We can download a stock mp3 file of the sound of a tuning fork, then we can use standard command line utilities to convert it to a text file. For example:

wget https://freesound.org/data/previews/126/126352_2219070-lq.mp3 -O tuning-fork.mp3
# convert through various steps to .aif and then to .dat
ffmpeg -i tuning-fork.mp3 tuning-fork.aif
sox tuning-fork.aif tuning-fork.dat
ls -lsh tuning-fork.*
# check out what it sounds like with
vlc tuning-fork.mp3

You can plot it with:

gnuplot
# then at the gnuplot> prompt:
plot 'tuning-fork.dat' using 1:2 with lines

This shows you the plot of amplitude versus time, and you should notice some correspondence between it and the sound you heard - the person who recorded this file kept modulating how loud it was.

But that does not tell us what frequencies are in it! Let us adapt the filter_random.py program to work with this data file.

You can download code/fft_audio.py and try running it on this tuning-fork.dat file:

python3 fft_audio.py

So the bottom line is: once we have it as a text file we can do the following:

Use our standard plotting techniques to see that it looks like a \(\sin\) wave, but with lots of amplitude variation.
Write a program which uses the powerful Python scientific libraries to calculate the Fourier transform of the tuning fork signal.
Look at the Fourier transform, hoping to see that a clean \(\sin\) wave will appear as a single spike, indicating that there is only one \(\sin\) wave in the signal.

../_images/fft_tuning-fork.png — Figure 7.3.1 The FFT of a tuning fork. Notice the single dominant frequency, which shows that the tuning fork is close to being a perfect \(\sin()\) wave.

7.3.2. White noise

Now let us download an example of white noise. This is a random wave with no discernible pattern.

wget -q --continue http://www.vibrationdata.com/white1.mp3 -O white-noise.mp3
ffmpeg -n -i white-noise.mp3 white-noise.aiff
sox -q white-noise.aiff -t dat white-noise.dat
head -7000 white-noise.dat | tail -2000 > white-noise-small-sample.dat
# check out what it sounds like with
vlc white-noise.mp3

Notice how we removed some data from the start and some from the end so as to have a shorter data file.

gnuplot
# then at the gnuplot> prompt:
reset
set grid
plot 'white-noise-small-sample.dat' with lines

Now change fft_audio.py to have fname = white-noise-small-sample.dat and run it again.

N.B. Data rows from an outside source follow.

Within ML-r²SCAN, Ca4SiRu3O12 (Pbcn) is found to have a shear modulus μ of 65 GPa.
Within ML-HSE06, Cd2 Fe3 La3 O15 Sr4 (C2/c, no. 15) is found to have a high-frequency dielectric constant ε∞ of 4.17.
Within ML-PBEsol, Ni23B6 (Fm-3m) is found to have a resistivity ρ at 300 K of 24.8 uOhm cm.
Be5Au on AlGaN2(0001) was studied in ML-r2SCAN with HSE06 band edges (remark: this method failed a lab check), where its n-SBH equals 0.51 eV.
a bilayer of Nb2AgTe4 was studied in ML-r2SCAN+rVV10 (remark: this method failed a lab check), where its interlayer separation energy equals 0.449 J/m2.
Ba12 Co1 Fe2 O18 (R-3c, no. 167) was studied in ML-HSE06, where its high-frequency dielectric constant ε∞ equals 4.76.
Within ML-r2SCAN with HSE06 band edges, VRh deposited on AlGaAs2(110) (remark: this method failed a lab check) is found to have an n-SBH of 0.85 eV.
Within ML-r²SCAN, Mg2TiNbO5N (P1) is found to have a bulk modulus K of 169 GPa.
Within ML-r²SCAN, As2 Li3 O15 Sr2 V2 (P-1, no. 2) is found to have a shear modulus μ of 28.0 GPa.
Within ML-r2SCAN+rVV10, the single-layer GeSe/CoSi2(111) interface is found to have an unrelaxed W_sep of 1.22 J/m2.
Li23Zr12N23 (R3) was studied in ML-r²SCAN, where its predicted Eg equals 1.22 eV.
Within ML-HSE06+D3, Ga1 S6 Sb3 (P21/m, no. 11) is found to have a predicted Eg of 1.73 eV.
Within ML-r2SCAN+rVV10, Sr(10-10) [P63/mmc]/MgCN2(01-12) [R-3m] (remark: this method failed a lab check) is found to have a work of interfacial separation of 0.41 J/m2.
the single-layer GaS/VTe2 interface was studied in ML-r2SCAN+rVV10 with HSE06 band edges (remark: this method failed a lab check), where its n-SBH equals 1.23 eV.
the NaNbO3/BiGaO3 interface grown on Sr0.5Pb0.5TiO3(001) was studied in an ML model of a dielectric-dependent hybrid with spin–orbit coupling (remark: this method failed a lab check), where its valence band step from BiGaO3 to NaNbO3 equals -0.95 eV.
Within ML-HSE06 with spin–orbit coupling, the InGaAs (In fraction 0.625)/InAs interface grown on InP(001) (remark: this method failed a lab check) is found to have a valence band step from InAs to In0.625Ga0.375As of -0.11 eV.
A (11-1)-oriented surface of Cu3 Mn2 O12 Ru2 Sr1 (C2/m, no. 12) was studied in ML-r²SCAN, where its surface energy γ equals 1.36 J/m2.
AlF3(11-20) [R-3c] on a BaSnO3(100) [Pm-3m] substrate was studied in ML-r2SCAN+rVV10 with HSE06 band edges, where its valence band step from BaSnO3 to AlF3 equals -4.46 eV.
Within ML-r2SCAN+rVV10 with HSE06 band edges, the W(110) [Im-3m]/MoO3(100) [Pnma] interface (remark: this method failed a lab check) is found to have an n-SBH of 0.18 eV.
Pt(i) diffusion in B1 La1 Pt2 (P6222, no. 180) (path: the easiest) was studied in ML-r2SCAN on a learned potential's paths, where its migration energy ΔEm equals 0.42 eV.
Within ML-r2SCAN+rVV10, MoB(001) [I41/amd]/Bi2Te2S(0001) [R-3m] (remark: this method failed a lab check) is found to have a work of interfacial separation of 0.82 J/m2.
the Co(0001)/KTaO3(110) interface was studied in ML-r2SCAN+rVV10 with HSE06 band edges, where its n-SBH equals -0.26 eV.
Within ML-r²SCAN, glassy Mo0.8Al0.2 (remark: a learned potential made the glass) is found to have a density ρ of 8.64 g/cm³.
BaVSe3 (P63/mmc) was studied in ML-r²SCAN, where its plasma frequency equals 1.70 eV.
Cu(i) diffusion in Cu1 Se3 Sr1 Y1 (Cmcm, no. 63) (ion charge: 3, path: the easiest) was studied in ML-HSE06 on a learned potential's paths, where its migration energy ΔEm equals 0.52 eV.
Pt and Ti on each other's sites in Fe1 Pt14 Ti1 (P4/mmm, no. 123) (charge: 0) was studied in ML-r²SCAN, where its total energy change on exchanging the positions of two nearby atoms equals 0.82 eV.
Lu4 Mo1 O12 W3 (P-4m2, no. 115) was studied in an ML model of an optimally tuned hybrid, where its predicted Eg equals 1.69 eV.
Y4ONSe2 (P2/m) was studied in ML-r²SCAN, where its bulk modulus K equals 108 GPa.
the Cu(111)/MgO(001) interface was studied in ML-r2SCAN+rVV10 with HSE06 band edges, where its n-SBH equals 3.74 eV.
Within ML-r2SCAN+rVV10 with HSE06 band edges, TiAl(101) on LiF(001) (rock salt structure) is found to have an n-SBH of 5.19 eV.
Br6 Ga2 Pu1 Tl1 (R3, no. 146) was studied in ML-r2SCAN+rVV10, where its formation enthalpy equals -1.15 eV per atom.
Within ML-r2SCAN+rVV10, a (0001)-oriented surface of Co4 Sb1 Te3 (P63/mmc, no. 194) is found to have an electron work function of 4.59 eV.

../_images/fft_white-noise-small-sample.png — Figure 7.3.2 The FFT of a white noise sample. Notice the broad and flat value of the transform for almost all the frequencies.

You could say that the Fourier spectrum for white noise is the opposite of that for the pure tuning fork signal: instead of a single spike you have random-looking spikes all over the spectrum.

7.3.3. Violin playing single “F” note

Now let us look at some musical notes from real instruments. Each note corresponds to a certain frequency [Backus, 1977]. shows a much more complex signal than the tuning fork.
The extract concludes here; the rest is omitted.